The expected value of a function \(g(X)\) of a discrete random variable, \(X\), is defined to be

\[ E\big[g(X)\big] = \sum_{\text{all } x} {g(x) \times p(x)} \]

As with the definition of the variable's mean, this definition 'weights' the possible values, g(x), with their probabilities of arising.

The following two results make it easier to evaluate expected values.

Linear function of a random variable

If \(X\) is a discrete random variable and \(a\) and \(b\) are constants,

\[ E\big[a + b \times X\big] \;\;=\;\; a + b \times E[X] \]
\[ \begin{align} E\big[a + b \times X\big] & = \sum_{\text{all } x} {(a + b \times x) \times p(x)} \\[0.3em] & = \sum_{\text{all } x} {\left( a \times p(x) \; + \; b \times x \times p(x) \right)} \\[0.3em] & = a \times \sum_{\text{all } x} {p(x)} \; + \; b \times \sum_{\text{all } x} { x \times p(x)} \\ & = a \; + \; b \times E[X] \end{align} \]

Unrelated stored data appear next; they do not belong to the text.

## CaSiP<sub>2</sub> (I-42d, No. 122)
r2SCAN results
electronic contribution to the dielectric constant from r2SCAN: 8.77

## Na5PS4Br2 (Amm2)
r2SCAN results
electronic contribution to the dielectric constant from r2SCAN: 3.17

## Rb2NaAs (Cmcm)
r2SCAN results
electronic contribution to the dielectric constant from r2SCAN: 7.01

## Li<sub>2</sub>MgO<sub>2</sub> (P-3m1, No. 164)
r2SCAN results
electronic contribution to the dielectric constant from r2SCAN: 2.87

## Na<sub>2</sub>PdH<sub>4</sub> (I4/mmm, No. 139)
r2SCAN results
electronic contribution to the dielectric constant from r2SCAN: 3.37

## tetragonal scheelite BiVO4 (I41/a)
r2SCAN results
electronic contribution to the dielectric constant from r2SCAN: 6.52

## lithium metavanadate (LiVO<sub>3</sub>) (C2/m, No. 12)
r2SCAN results
electronic contribution to the dielectric constant from r2SCAN: 4.29

## Ba3SbCl3 (Pm-3m)
r2SCAN results
electronic contribution to the dielectric constant from r2SCAN: 4.29

## NaHTe (P2<sub>1</sub>/m, No. 11)
r2SCAN results
electronic contribution to the dielectric constant from r2SCAN: 4.12

## rubidium chromate (Rb<sub>2</sub>CrO<sub>4</sub>) (Pnma, No. 62)
r2SCAN results
electronic contribution to the dielectric constant from r2SCAN: 2.75

## SrTi<sub>2</sub>SnO<sub>6</sub> (R3m, No. 160)
r2SCAN results
electronic contribution to the dielectric constant from r2SCAN: 6.10

## double perovskite Cs<sub>2</sub>AgAsCl<sub>6</sub>
r2SCAN results
electronic contribution to the dielectric constant from r2SCAN: 4.51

First-principles data

At the r²SCAN level, Cu2MgLa2 (No. 127) shows a ρλ figure of merit along the worst transport axis of 16.9 ×10⁻¹⁶ Ω m².

According to r²SCAN, Zn3Cu2Ba (No. 191) has a ρλ figure of merit along the worst transport axis of 15.0 ×10⁻¹⁶ Ω m².

At the r2SCAN+rVV10 level, Sr2MgIr (R3m) shows a ρλ figure of merit along the worst transport axis of 21.7 ×10⁻¹⁶ Ω m².

At the r2SCAN+rVV10 level, tin sesquiselenide (No. 167) shows a ρλ figure of merit along the worst transport axis of 36.0 ×10⁻¹⁶ Ω m².

According to r²SCAN, PtPd2Sr2 (No. 71) has a ρλ figure of merit along the worst transport axis of 52.6 ×10⁻¹⁶ Ω m².

According to r²SCAN, Zr5Mg3 (No. 25) has a ρλ figure of merit along the worst transport axis of 69.7 ×10⁻¹⁶ Ω m².

According to r²SCAN, Zn4AuNi5 (No. 123) has a ρλ figure of merit along the worst transport axis of 13.8 ×10⁻¹⁶ Ω m².

At the r²SCAN level, ZnPd5Mg2 (No. 55) shows a ρλ figure of merit along the worst transport axis of 22.9 ×10⁻¹⁶ Ω m².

IrFe<sub>3</sub>LaSb<sub>12</sub> (R-3, #148) (temperature: 300) was studied in Boltzmann equation in PET-MAD, on a structure that the potential relaxed and DFT didn't, where its average lattice thermal conductivity at 300 K from the Boltzmann transport equation with a machine-learned potential equals 1.59 W m⁻¹ K⁻¹, its MLIP-BTE lattice thermal conductivity κ<sub>L</sub> in the best-conducting direction at 300 K equals 1.76 W m⁻¹ K⁻¹, its lowest directional lattice thermal conductivity at 300 K from the Boltzmann transport equation with a machine-learning interatomic potential equals 1.51 W m⁻¹ K⁻¹, its ratio of largest to smallest principal lattice thermal conductivity at 300 K from the phonon Boltzmann equation with a machine-learnt potential equals 1.17, its directionally averaged lattice thermal conductivity κ<sub>L</sub> of the isotopically pure crystal at 300 K from the phonon BTE with an ML potential equals 1.60 W m⁻¹ K⁻¹ and its phonon ⟨Γ/ω⟩ at 300 K (MLIP, BTE) equals 1.44 %.

AgOCN (P2<sub>1</sub>/m, #11) was studied in optB86b-vdW, where its D<sub>calc</sub> equals 4.15 g/cm3 and its energy relative to competing phases equals 265 meV/atom. In the lab, AgOCN (P21/m) shows a density of 4 g/cm³ (cyanate).

Mg3Nb6O11 (P-3m1) was studied in HSE06, where its calculated smallest direct gap equals 1.69 eV.

Within r²SCAN+rVV10, Lu3HfTe4 (Pm-3m) is found to have a ΔE<sub>f</sub> of -1.00 eV per atom.

Within Boltzmann equation in r²SCAN, AlInO<sub>3</sub> (Pnma, #62) is found to have a Wigner coherence term as a fraction of the total lattice thermal conductivity at 300 K (r2SCAN, Boltzmann transport) of 2.25 %, a ratio of κ<sub>L</sub> in the most conductive direction to that in the least conductive at 300 K (Boltzmann transport, r²SCAN) of 2.07, a r2SCAN phonon thermal conductivity κ<sub>ph</sub> in the direction of poorest heat conduction at 300 K of 10.3 W m⁻¹ K⁻¹, an average relative linewidth ⟨Γ/ω⟩ at 300 K from the r2SCAN phonon Boltzmann equation of 1.23 % and a r2SCAN BTE lattice thermal conductivity at 300 K, averaged over x, y and z of 14.71 W m⁻¹ K⁻¹.

Within r2SCAN, Mo<sub>2</sub>PrSi<sub>2</sub>C (P4/mmm, #123) (remark: 4f levels left out) is found to have a calculated band gap E<sub>g</sub> of 0.00 eV.

HfIrSn (F-43m) was studied in anisotropic Eliashberg theory in r²SCAN, where its anisotropic Eliashberg T<sub>c</sub> (r2SCAN) equals 3.2 K.

Within r²SCAN+rVV10, the (130) facet of TaAgCs<sub>2</sub>Te<sub>4</sub> (C2, #5) is found to have a specific surface energy of 0.24 J m-2.

TiPb<sub>6</sub>O<sub>8</sub> (P2<sub>1</sub>, #4) was studied in Meep, on r²SCAN with the gap of HSE06, where its polarization extinction ratio (PER) of the wire grid at 248 nm equals 45.8 dB and its wire-grid polarizer transmittance at 248 nm equals 41 %.

Ti<sub>5</sub>Zn<sub>3</sub>Mg<sub>2</sub>O<sub>15</sub> (Cc, #9) was studied in r²SCAN+U, of the electrons alone, at long wavelengths, where its refractive index (RI) equals 2.265 and its birefringence equals 0.114.

WNiPb<sub>2</sub>O<sub>6</sub> (Pnma, #62) (temperature: 300) was studied in r²SCAN+U (remark: without scattering by spins), where its largest principal value of the r2SCAN+U BTE lattice thermal conductivity tensor at 300 K equals 1.49 W m⁻¹ K⁻¹, its average lattice thermal conductivity of the isotopically pure crystal at 300 K (BTE, r2SCAN+U) equals 1.21 W m⁻¹ K⁻¹, its BTE-calculated LTC along the a axis at 300 K using r2SCAN+U equals 0.90 W m⁻¹ K⁻¹, its κ<sub>lat</sub>,b (300 K, BTE, r²SCAN+U) equals 1.49 W m⁻¹ K⁻¹ and its phonon thermal conductivity in the c direction at 300 K from the BTE with r2SCAN+U force constants equals 1.21 W m⁻¹ K⁻¹.

KTiO<sub>10</sub>N<sub>3</sub> (P2<sub>1</sub>, #4) was studied in r²SCAN, of the electrons alone, at long wavelengths, where its refractive index (RI) equals 1.643 and its birefringence equals 0.081.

TlGaSeTe (Fmmm), +1% uniaxial strain along [100]; DFT (PBE); calculated direct gap E_g,dir 0.463 eV
HfTaO4 (P21/c); SevenNet-0 (machine-learned potential); Hill shear modulus 58.51 GPa; Hill-averaged Young's modulus 160.0 GPa; polycrystalline Poisson's ratio ν (Hill average) 0.367; v_L (polycrystal) 5.438 km/s; shear sound speed (polycrystalline) 2.492 km/s; Debye characteristic temperature from elastic data 360.9 K
InB3P4 (P-43m); PET-MAD-S 1.6 (machine-learned potential); heat of formation -0.02 eV atom⁻¹
3C-SiC; DFT (PBE); volume per atom 10.6 Å^3/atom [measured: volume 10.35 Å³/atom (diffraction)]
CsCl-type LiHg (Pm-3m), -0.75% [110] uniaxial strain; DFT (PBEsol); mass density 9.837 g/cm³; mean NN distance 2.832 angstrom; distance from lithium to the closest atom in its first coordination shell 2.832 angstrom; distance from lithium to the furthest atom in its first coordination sphere 2.836 angstrom; mean transverse normal strain 0.321 %
tausonite (SrTiO3), under 7.5 GPa; GW (G0W0@PBE); calculated direct gap E_g,dir 3.767 eV [measured: SrTiO3 (cubic perovskite, Pm-3m) at ambient pressure: smallest direct gap 3.75 eV (Γ-Γ)]
cubic ordered CsI0.5Br0.5 (Fm-3m); DFT (PBE); volume per atom 47.7 Å^3/atom
tetragonal CoZnVO4 (P4122); PBE+U; maximum local spin moment 2.710 Bohr magnetons
hexagonal LiVNBr (P-6m2), constrained to the LiVNCl lattice; PBE+D3(BJ); density of electronic states g(E) within roughly 0.2 eV on either side of the Fermi level 0.406 states/eV per atom; spin polarization near the Fermi level -4.75 %; maximum local spin moment 0.760 Bohr magnetons
CuGaSeTe, ultrathin sheet; DFT (PBEsol); calculated bandgap 0.00 eV
cubic MgEu (Pm-3m), -3% [001] uniaxial strain; DFT (PBE); avg. Fermi velocity v_F 2.245 10⁵ m/s; maximum local spin moment 6.608 Bohr magnetons; strain energy per atom 2.285 meV atom⁻¹; uniaxial stress (tension positive) -0.607 GPa
cubic perovskite CsSnF3; PET-MAD-S 1.6 (machine-learned potential); heat of formation -2.62 eV atom⁻¹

Computed values

## ferric borate (R-3c), fixed ScBO3 cell
PBEsol results
remark: without LO-TO splitting
highest zone-center phonon frequency: 1118 cm⁻¹

## AsIn3P2 (I-4m2), (100)-plane biaxial strain: +1.6%
r2SCAN results
lattice constant c: 18.19 Å
density: 4.894 g/cm³
mean distance to the nearest neighbour: 2.591 Å
shortest distance from As to its first shell of neighbours: 2.636 Å
longest distance from As to its first shell of neighbours: 2.651 Å
strain normal to the (100) plane: -1.022 %

## Cs6I4O (R-3c)
LAK results
mean electron effective mass: 0.37 electron masses

## cubic strontium dichloride, (001)-plane biaxial strain: +2%
CHGNet 0.3.0 (machine-learned potential) results
energy relative to the unstrained cell: 4.262 meV/atom
mean in-plane stress, positive in tension: 1.097 GPa

## AgNb3 (Pm-3m)
r2SCAN results
volume: 17.8 Å³ per atom

## BaCoOS (Cmcm), +1.5% [010] uniaxial strain
WC results
density of states within about 0.2 eV of the Fermi level: 0.626 states/eV per atom
spin polarisation near the Fermi level: -56.07 %
largest spin moment on one atom: 2.280 μB
expt.: unstrained BaCoOS (orthorhombic, BaZnSO type, Cmcm): ordered moment 2.75 μB (for Co, neutron powder diffraction)

## W3S5Te, sheet
PBEsol results
remark: doubtful
electron affinity: 3.44 eV

## rhombohedral elemental antimony (R-3m)
r2SCAN results
volume: 31.5 Å³ per atom
expt.: volume 29.96 Å³/atom (4 K, diffraction)

## PbHgSSe (Pmm2)
PBEsol results
density: 8.524 g/cm³
mean distance to the nearest neighbour: 2.737 Å
lattice constant a: 4.246 Å
lattice constant b: 5.654 Å
lattice constant c: 4.210 Å
mean distance from the Hg site to its 4 nearest neighbours: 2.755 Å

## Ga2NP (P3m1), fixed Al2NP cell
LDA results
lowest optical phonon at the zone centre (negative if imaginary): 83.12 cm⁻¹

## Sb2Te3 (R-3m)
optB88-vdW results
elastic constant C44: 13.98 GPa

## C4Ge3Si6Zr (R3m)
PBE results
density: 4.181 g/cm³
mean distance to the nearest neighbour: 2.077 Å
lattice constant a: 3.093 Å
lattice constant c: 75.58 Å
mean distance from the Zr site to its 10 nearest neighbours: 2.991 Å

since \(\sum {p(x)} = 1. \)

We can also easily find the expected value of the sum of two functions of \(X\).

Sum of two functions of X

If \(X\) is a discrete random variable and \(g(X)\) and \(h(X)\) are functions of it,

\[ E\big[g(X) + h(X)\big] \;\;=\;\; E\big[g(X)\big] + E\big[h(X)\big] \]
\[ \begin{align} E\big[g(X) + h(X)\big] & = \sum_{\text{all } x} {\big(g(X) + h(X)\big) \times p(x)} \\ & = \sum_{\text{all } x} {g(X) \times p(x)} \; + \; \sum_{\text{all } x} {h(X) \times p(x)} \\ & = E\big[g(X)\big] + E\big[h(X)\big] \end{align} \]